The NAV per share of Pantheon International plc (PIP) increased by 2.5% to £22.45 in the six months to 30 November 2017, according to its half-yearly financial report.
The firm said its buyout and growth segments, which make up 83% of its portfolio, performed well, while venture, which makes up 7%, lagged. The special situations portfolio also suffered, due primarily to company-specific issues within the UK retail sector. PIP stressed that UK assets accounted for less than 10% of its portfolio.

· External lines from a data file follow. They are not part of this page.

## junction between CdS₀.₄₃₇₅Se₀.₃₁₂₅Te₀.₂₅ and ZnTe₀.₇₅S₀.₂₅, (001) orientation, at the in-plane lattice constant of In₀.₄₃₇₅Ga₀.₅₆₂₅P
ML-HSE06+SOC results
remark: this method failed a lab check
valence-band offset (first layer minus the second layer): -0.45 eV

## junction between Ga₀.₁₈₇₅In₀.₈₁₂₅P and AlSb₀.₃₇₅P₀.₆₂₅, (001) orientation, at the in-plane lattice constant of InP
ML-HSE06+SOC results
remark: this method failed a lab check
valence-band offset (first layer minus the second layer): -0.30 eV

## AlAs0.25Sb0.75/AlAs0.5625Sb0.4375 on In0.375Al0.625Sb(001)
ML-HSE06+SOC results
remark: this method failed a lab check
valence-band offset (first layer minus the second layer): 0.04 eV

## junction between In₀.₃₁₂₅Ga₀.₆₈₇₅As₀.₇₅Sb₀.₂₅ and Al₀.₅₆₂₅In₀.₄₃₇₅As, (001) orientation, at the in-plane lattice constant of AlP
ML-HSE06+SOC results
remark: this method failed a lab check
valence-band offset (first layer minus the second layer): 0.72 eV

## junction between In₀.₃₁₂₅Al₀.₃₁₂₅Ga₀.₃₇₅As and In₀.₆₈₇₅Al₀.₀₆₂₅Ga₀.₂₅As₀.₆₈₇₅Sb₀.₃₁₂₅, (001) orientation, at the in-plane lattice constant of InSb
ML-HSE06+SOC results
remark: this method failed a lab check
valence-band offset (first layer minus the second layer): -0.09 eV

## Si0.84375Ge0.15625/Si0.46875Ge0.4375Sn0.09375 on Si(001)
ML-HSE06+SOC results
remark: this method failed a lab check
valence-band offset (first layer minus the second layer): -0.62 eV

## InAs0.1875P0.8125/Al0.5625Ga0.4375As0.25Sb0.75 on InP(001)
ML-HSE06+SOC results
remark: this method failed a lab check
valence-band offset (first layer minus the second layer): -0.75 eV

## junction between In₀.₃₁₂₅Ga₀.₆₈₇₅As₀.₇₅Sb₀.₂₅ and ZnO, (110) orientation, at the in-plane lattice constant of InP₀.₅₆₂₅Sb₀.₄₃₇₅
ML-HSE06+SOC results
remark: this method failed a lab check
valence-band offset (first layer minus the second layer): 0.93 eV

## InAs/AlAs0.625Sb0.375 on GaAs(001)
ML-HSE06+SOC results
remark: this method failed a lab check
valence-band offset (first layer minus the second layer): 0.20 eV

## junction between GaAs and Al₀.₈₇₅Ga₀.₁₂₅As₀.₆₈₇₅P₀.₃₁₂₅, (001) orientation, at the in-plane lattice constant of MgS₀.₇₅Te₀.₂₅
ML-HSE06+SOC results
remark: this method failed a lab check
valence-band offset (first layer minus the second layer): 0.57 eV

## junction between Cd₀.₆₂₅Zn₀.₃₇₅Se and AlSb₀.₃₁₂₅As₀.₆₈₇₅, (001) orientation, at the in-plane lattice constant of Zn₀.₆₂₅Cd₀.₃₇₅Se
ML-HSE06+SOC results
remark: this method failed a lab check
valence-band offset (first layer minus the second layer): -0.83 eV

## InAs/Al0.875Ga0.125Sb on InP(001)
ML-HSE06+SOC results
remark: this method failed a lab check
valence-band offset (first layer minus the second layer): -0.38 eV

The company also announced it had consolidated its ordinary and redeemable shares into one class of ordinary shares. At the same time, it issued a £200m asset-linked note (ALN), which will pay out cash flows from 300 older-vintage funds. This is expected to give more recent vintages a higher weighting, thereby increasing returns.
PIP's market capitalisation stands at around £1bn and it should be eligible for inclusion in the FTSE 250 Index during 2018, the company said in a statement.
PIP made 34 new investments during the period, amounting to £196m in new commitments. It committed £88m to 10 secondary transactions, £52m to 15 co-investments and £56m to nine primary commitments. It said that at this time in the economic cycle it was focusing on the tech and healthcare sectors.
It also said pricing was rising. Sample-weighted average enterprise-value-to-EBITDA across a sample of its funds was 10.5x, compared with 10.2x and 11.6x for the FTSE All-Share and MSCI World indices respectively.